───── EXTRACT ─────
Control Your Shelves

Content warning throughout, for discussion of sexual violence and racism, including examples of racist language.

A few weeks ago we literally had to extend our Billy bookcases, as this year’s Christmas haul had joined last year’s unshelved presents. So, the question came up: why would we give shelf space to writers we really don’t want there? Whose works are you willing to be in dialogue with, even when they and their authors are not perfect? Whose works do reflect who you are? And which works and authors cause embarrassing silences at the table?

Death of the Author, in short, is the theory that argues that creation and creator are unrelated. There are many facets to this, and your personal mileage may vary: what one puts up with, another will not. Emotions may come into play here, but principles too. For me, death of the author doesn’t wash, as what an author says and does is of influence on how I perceive their work. This extends to writers, filmmakers, musicians and visual artists. Critics may say that this is Cancel Culture, yet as a consumer I have the right to choose what I consume, just as publishers have the right to choose what they publish, and can choose whether or not to listen to calls from the public to publish – or not – a writer/artist. And if they are published, we can choose whether or not to financially support that work.

These choices are not always based on what’s legal. Material proof of Marilyn Manson’s abuse of Evan Rachel Wood has yet to be produced. Yet, her testimony is powerful and convincing, as are the reports of others who have experienced similar abuse. I believe her. But what to make of the hordes of men (mainly men) in the comments sections of entertainment websites, with their cries of “pics or it didn’t happen”? What climate does this create for any woman who suffers sexual or other abuse, when the default setting at coming forward is not being believed?

When will the Didn’t happen crowd be satisfied? Amber Heard did come with the pictures, yet it was easily spun as “self inflicted” and “she abused Johnny Depp first”. What proof will men be satisfied with, when in the UK less than 5% of rape cases reported to the police are referred to the Crown Prosecution Service, and of these, only three quarters make it to court? And what chance do women stand in court, when the defence attacks their morality and underwear, whereas the promising future of young men must not be compromised? And as for Marilyn Manson, if his own words are explained away as “That’s just his media persona talking,” can I understand why women feel embattled and a #metoo movement sprung up? Yes, I can. Does it affect how I listen to Manson’s music? Oh, yes!

Mists of Avalon: feminism and female empowerment?

Likewise, could I re-read the “feminist masterpiece” Mists of Avalon knowing how she sexually abused her daughter from the age 3-12 (should I add “allegedly” here?) and how she remained silent about the child molestation by her husband, for which he received multiple convictions? No, when finding that out, Avalon and other stray MZBs left our house. I wouldn’t be able to read them without adding a mental “yes, but you abused your daughter,” after each “strong female protagonist” bit of writing. This, also because she’s so very present in her books: the author may be dead to me, but it’s not a case of Death of the Author. Less clear-cut, of course, are films, the products of many hands and many talents: auteur films from the likes of Roman Polanski or Woody Allen may have lost their gloss, but films produced by Harvey Weinstein, not so much.
─────
▸ **WHAT YOU SHOULD DO**
According to the text on controlling your shelves, which bookcases had to be extended a few weeks ago?
───── RAW DATA ─────
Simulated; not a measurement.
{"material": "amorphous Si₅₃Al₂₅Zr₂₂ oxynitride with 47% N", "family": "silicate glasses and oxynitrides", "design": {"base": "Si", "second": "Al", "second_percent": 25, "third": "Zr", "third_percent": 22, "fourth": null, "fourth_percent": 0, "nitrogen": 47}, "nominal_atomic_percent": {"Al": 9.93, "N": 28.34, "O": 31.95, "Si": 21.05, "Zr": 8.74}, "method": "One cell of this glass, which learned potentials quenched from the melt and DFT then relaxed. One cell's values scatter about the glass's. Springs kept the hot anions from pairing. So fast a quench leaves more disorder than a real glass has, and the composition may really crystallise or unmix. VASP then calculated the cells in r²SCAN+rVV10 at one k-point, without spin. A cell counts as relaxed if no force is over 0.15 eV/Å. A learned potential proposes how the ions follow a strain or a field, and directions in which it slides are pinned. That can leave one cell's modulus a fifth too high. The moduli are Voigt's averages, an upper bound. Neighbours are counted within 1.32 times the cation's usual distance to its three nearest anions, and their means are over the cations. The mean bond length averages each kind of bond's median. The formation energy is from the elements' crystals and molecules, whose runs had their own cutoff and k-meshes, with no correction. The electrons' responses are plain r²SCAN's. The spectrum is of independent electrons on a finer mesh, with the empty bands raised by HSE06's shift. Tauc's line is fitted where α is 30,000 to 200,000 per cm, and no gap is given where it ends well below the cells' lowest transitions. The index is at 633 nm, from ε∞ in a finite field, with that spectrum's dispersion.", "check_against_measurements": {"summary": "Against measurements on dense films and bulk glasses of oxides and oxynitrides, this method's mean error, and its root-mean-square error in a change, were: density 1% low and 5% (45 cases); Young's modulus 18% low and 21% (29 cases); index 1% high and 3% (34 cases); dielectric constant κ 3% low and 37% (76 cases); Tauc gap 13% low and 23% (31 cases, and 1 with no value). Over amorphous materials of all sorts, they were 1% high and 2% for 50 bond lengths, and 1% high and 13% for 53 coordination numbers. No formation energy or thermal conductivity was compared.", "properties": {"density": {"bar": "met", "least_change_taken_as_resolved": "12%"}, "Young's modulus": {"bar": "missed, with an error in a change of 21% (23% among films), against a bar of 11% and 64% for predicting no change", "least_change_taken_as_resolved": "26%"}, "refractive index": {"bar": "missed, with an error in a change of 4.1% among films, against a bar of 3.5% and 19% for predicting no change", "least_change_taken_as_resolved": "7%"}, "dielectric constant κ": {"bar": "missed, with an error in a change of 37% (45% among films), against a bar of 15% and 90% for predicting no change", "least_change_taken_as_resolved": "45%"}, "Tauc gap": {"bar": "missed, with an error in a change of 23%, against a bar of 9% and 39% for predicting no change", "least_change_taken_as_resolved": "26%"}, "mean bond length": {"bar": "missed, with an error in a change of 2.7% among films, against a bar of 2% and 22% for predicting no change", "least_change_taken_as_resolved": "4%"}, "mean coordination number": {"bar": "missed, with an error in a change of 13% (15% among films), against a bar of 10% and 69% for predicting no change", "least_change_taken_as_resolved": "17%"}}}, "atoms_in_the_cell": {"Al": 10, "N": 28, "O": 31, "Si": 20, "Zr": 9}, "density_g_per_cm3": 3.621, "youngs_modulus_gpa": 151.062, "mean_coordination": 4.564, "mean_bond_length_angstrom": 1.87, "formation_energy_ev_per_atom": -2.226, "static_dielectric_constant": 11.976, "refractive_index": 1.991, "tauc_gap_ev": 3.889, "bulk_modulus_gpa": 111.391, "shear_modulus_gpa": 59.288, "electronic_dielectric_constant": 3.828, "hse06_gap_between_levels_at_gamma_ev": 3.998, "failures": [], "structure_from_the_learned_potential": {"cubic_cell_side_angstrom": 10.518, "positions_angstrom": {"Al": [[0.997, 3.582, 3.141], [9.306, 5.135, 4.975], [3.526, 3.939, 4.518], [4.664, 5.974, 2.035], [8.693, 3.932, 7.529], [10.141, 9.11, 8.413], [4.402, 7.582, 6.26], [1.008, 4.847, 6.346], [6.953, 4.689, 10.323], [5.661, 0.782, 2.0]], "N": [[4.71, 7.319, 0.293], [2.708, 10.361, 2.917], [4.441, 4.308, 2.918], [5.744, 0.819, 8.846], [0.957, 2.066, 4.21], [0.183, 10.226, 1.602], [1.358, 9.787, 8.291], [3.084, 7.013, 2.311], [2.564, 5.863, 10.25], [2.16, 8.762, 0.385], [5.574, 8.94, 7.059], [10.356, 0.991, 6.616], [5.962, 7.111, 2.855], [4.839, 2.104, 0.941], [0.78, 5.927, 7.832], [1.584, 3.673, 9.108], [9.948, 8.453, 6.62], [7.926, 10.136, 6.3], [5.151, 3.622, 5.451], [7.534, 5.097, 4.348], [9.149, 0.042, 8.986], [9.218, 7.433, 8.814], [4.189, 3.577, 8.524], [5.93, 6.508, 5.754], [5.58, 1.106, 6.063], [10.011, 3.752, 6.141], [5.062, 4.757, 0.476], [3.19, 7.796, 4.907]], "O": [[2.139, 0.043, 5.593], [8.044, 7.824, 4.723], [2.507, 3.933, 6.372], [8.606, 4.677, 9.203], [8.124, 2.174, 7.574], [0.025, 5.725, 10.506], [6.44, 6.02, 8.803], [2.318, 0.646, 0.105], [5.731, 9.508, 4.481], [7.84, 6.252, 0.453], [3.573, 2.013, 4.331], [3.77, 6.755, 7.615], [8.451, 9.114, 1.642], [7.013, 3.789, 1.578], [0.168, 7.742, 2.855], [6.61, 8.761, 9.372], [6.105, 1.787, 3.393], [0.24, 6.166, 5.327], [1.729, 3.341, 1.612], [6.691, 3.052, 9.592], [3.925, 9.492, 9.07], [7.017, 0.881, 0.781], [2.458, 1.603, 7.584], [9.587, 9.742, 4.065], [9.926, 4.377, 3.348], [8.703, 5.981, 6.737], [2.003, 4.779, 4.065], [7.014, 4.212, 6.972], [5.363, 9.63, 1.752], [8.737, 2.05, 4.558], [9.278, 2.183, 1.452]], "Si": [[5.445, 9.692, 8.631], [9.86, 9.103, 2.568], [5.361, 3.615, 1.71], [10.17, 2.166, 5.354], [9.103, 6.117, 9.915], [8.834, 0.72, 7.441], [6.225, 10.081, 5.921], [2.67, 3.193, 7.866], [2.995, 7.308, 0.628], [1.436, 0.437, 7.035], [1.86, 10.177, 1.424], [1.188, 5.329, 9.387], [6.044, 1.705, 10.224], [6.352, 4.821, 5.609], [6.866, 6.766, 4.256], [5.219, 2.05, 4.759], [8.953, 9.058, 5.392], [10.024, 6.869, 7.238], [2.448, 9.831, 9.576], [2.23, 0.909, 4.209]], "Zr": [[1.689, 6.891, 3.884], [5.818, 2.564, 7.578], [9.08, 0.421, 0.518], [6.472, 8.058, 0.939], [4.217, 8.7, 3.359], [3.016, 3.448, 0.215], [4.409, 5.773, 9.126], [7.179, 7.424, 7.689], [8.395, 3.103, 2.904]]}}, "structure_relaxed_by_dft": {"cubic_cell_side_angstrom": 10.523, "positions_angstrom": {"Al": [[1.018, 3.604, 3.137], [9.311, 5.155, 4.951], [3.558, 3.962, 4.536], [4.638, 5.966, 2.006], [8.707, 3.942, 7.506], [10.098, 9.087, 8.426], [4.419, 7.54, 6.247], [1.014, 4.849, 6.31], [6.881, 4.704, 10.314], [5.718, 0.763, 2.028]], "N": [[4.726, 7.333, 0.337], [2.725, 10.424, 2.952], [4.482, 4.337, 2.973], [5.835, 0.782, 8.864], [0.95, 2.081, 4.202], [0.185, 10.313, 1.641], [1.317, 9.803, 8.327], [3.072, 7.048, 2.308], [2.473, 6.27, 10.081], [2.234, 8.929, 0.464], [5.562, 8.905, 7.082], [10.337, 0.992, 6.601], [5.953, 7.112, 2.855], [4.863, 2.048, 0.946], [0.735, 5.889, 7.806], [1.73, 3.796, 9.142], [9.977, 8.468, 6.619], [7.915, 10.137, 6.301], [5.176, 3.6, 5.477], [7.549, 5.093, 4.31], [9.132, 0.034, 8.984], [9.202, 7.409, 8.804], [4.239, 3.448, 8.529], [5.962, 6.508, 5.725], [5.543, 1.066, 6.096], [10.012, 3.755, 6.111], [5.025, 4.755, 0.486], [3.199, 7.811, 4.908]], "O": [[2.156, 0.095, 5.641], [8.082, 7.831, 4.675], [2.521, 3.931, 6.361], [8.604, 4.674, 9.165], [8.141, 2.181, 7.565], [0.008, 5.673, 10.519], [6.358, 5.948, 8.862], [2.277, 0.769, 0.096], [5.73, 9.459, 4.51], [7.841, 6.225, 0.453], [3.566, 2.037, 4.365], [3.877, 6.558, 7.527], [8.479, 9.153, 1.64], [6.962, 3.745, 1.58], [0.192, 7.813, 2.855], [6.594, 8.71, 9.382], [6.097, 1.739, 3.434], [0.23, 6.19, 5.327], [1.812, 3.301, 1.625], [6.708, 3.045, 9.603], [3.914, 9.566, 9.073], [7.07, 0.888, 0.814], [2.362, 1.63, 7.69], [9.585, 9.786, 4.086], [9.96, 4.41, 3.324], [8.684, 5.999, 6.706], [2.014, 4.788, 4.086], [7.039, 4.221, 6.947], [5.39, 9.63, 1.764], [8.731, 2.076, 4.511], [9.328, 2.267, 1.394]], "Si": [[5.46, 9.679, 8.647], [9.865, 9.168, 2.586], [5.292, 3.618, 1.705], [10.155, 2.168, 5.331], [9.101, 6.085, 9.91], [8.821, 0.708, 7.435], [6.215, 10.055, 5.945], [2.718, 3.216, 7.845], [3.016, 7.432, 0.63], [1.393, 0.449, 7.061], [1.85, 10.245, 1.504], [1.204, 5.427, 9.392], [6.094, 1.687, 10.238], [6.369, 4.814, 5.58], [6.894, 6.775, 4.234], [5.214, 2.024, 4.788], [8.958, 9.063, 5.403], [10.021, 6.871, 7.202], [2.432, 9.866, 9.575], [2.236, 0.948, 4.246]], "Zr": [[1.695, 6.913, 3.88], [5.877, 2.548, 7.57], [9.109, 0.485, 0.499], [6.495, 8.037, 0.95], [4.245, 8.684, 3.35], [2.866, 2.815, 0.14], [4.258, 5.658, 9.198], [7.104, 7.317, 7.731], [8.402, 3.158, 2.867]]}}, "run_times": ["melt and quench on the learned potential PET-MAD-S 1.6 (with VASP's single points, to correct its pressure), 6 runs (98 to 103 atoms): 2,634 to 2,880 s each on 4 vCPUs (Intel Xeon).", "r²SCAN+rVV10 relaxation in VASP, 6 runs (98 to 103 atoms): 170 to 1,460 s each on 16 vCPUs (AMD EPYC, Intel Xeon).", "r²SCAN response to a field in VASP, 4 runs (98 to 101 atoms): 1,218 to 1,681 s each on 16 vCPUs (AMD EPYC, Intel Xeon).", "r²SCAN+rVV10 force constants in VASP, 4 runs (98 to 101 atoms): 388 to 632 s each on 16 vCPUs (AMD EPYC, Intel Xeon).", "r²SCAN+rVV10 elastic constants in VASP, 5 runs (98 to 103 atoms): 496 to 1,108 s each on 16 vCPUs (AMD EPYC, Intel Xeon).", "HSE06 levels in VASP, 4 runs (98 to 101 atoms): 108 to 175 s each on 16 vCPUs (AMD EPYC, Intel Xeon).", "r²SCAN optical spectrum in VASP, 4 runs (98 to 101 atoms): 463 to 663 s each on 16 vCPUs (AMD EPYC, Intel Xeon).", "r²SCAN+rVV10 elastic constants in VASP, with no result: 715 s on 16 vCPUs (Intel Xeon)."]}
─────
───── RAW DATA ─────
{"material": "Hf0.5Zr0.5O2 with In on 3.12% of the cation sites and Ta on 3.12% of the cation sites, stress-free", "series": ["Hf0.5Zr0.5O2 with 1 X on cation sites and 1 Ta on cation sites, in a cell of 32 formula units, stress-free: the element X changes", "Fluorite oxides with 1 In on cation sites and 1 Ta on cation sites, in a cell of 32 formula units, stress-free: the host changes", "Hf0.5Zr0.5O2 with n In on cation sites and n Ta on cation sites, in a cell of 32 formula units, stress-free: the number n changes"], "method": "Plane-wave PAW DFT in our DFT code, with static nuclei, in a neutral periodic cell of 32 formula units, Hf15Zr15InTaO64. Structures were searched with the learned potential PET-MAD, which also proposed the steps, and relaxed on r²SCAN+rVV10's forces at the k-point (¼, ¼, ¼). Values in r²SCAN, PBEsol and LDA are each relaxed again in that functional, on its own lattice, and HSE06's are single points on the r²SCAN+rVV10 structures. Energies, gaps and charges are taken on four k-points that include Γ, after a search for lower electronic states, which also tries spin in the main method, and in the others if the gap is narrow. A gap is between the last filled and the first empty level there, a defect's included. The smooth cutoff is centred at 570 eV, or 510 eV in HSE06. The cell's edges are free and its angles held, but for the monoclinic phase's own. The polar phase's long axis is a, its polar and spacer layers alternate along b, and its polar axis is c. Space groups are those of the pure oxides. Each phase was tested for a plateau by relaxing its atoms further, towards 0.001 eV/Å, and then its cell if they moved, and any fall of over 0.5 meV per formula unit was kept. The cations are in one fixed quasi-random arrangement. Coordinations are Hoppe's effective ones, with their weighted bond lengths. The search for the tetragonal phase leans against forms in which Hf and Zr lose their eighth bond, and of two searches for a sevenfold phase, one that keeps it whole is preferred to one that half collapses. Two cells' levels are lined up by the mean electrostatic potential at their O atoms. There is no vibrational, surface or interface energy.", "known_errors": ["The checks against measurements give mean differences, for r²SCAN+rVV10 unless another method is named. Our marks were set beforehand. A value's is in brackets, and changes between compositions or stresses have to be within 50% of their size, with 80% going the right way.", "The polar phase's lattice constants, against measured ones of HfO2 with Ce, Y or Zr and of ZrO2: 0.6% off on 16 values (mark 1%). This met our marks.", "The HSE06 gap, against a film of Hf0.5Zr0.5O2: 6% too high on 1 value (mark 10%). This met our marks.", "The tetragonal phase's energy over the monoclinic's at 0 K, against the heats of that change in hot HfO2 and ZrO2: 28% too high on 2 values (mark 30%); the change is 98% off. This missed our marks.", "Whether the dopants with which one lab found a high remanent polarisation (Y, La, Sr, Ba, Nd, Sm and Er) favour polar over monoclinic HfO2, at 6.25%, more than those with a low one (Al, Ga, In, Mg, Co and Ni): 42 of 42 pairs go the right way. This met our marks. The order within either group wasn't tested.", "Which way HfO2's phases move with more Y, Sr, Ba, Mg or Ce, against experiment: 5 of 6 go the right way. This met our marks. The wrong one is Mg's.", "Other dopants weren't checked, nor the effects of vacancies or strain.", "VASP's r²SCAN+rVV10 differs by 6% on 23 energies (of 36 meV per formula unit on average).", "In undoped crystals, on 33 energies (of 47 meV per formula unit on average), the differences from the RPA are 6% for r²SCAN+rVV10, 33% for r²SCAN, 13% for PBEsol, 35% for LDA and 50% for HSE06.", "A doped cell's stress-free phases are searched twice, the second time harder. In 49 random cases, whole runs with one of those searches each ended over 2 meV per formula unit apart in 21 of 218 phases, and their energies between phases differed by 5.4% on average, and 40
─────
───── RAW DATA ─────
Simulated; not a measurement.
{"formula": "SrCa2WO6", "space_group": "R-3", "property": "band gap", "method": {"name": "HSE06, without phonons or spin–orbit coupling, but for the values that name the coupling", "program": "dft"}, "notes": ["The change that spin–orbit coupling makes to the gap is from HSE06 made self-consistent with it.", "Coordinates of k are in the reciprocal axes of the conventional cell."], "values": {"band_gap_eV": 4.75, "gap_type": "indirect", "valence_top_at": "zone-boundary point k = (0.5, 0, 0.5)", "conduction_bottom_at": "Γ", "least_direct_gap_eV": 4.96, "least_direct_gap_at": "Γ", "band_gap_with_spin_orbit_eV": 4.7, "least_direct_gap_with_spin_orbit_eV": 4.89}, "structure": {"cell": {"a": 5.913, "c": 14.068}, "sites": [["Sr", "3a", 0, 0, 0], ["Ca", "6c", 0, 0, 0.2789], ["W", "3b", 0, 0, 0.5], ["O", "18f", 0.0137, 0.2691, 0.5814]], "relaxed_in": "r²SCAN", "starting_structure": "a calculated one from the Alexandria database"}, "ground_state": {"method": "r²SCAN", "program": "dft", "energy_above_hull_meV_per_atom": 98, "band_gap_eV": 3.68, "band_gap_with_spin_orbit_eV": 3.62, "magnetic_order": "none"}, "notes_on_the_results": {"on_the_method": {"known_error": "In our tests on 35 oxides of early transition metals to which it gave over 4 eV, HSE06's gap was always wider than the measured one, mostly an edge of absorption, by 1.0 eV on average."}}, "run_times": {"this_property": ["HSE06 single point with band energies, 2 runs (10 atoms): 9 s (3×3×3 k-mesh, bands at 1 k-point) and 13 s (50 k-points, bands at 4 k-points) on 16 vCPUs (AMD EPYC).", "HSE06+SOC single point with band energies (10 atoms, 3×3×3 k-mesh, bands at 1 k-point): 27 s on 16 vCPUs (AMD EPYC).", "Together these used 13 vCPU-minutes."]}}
─────
▸ **TASK RESPONSE**
The Billy bookcases.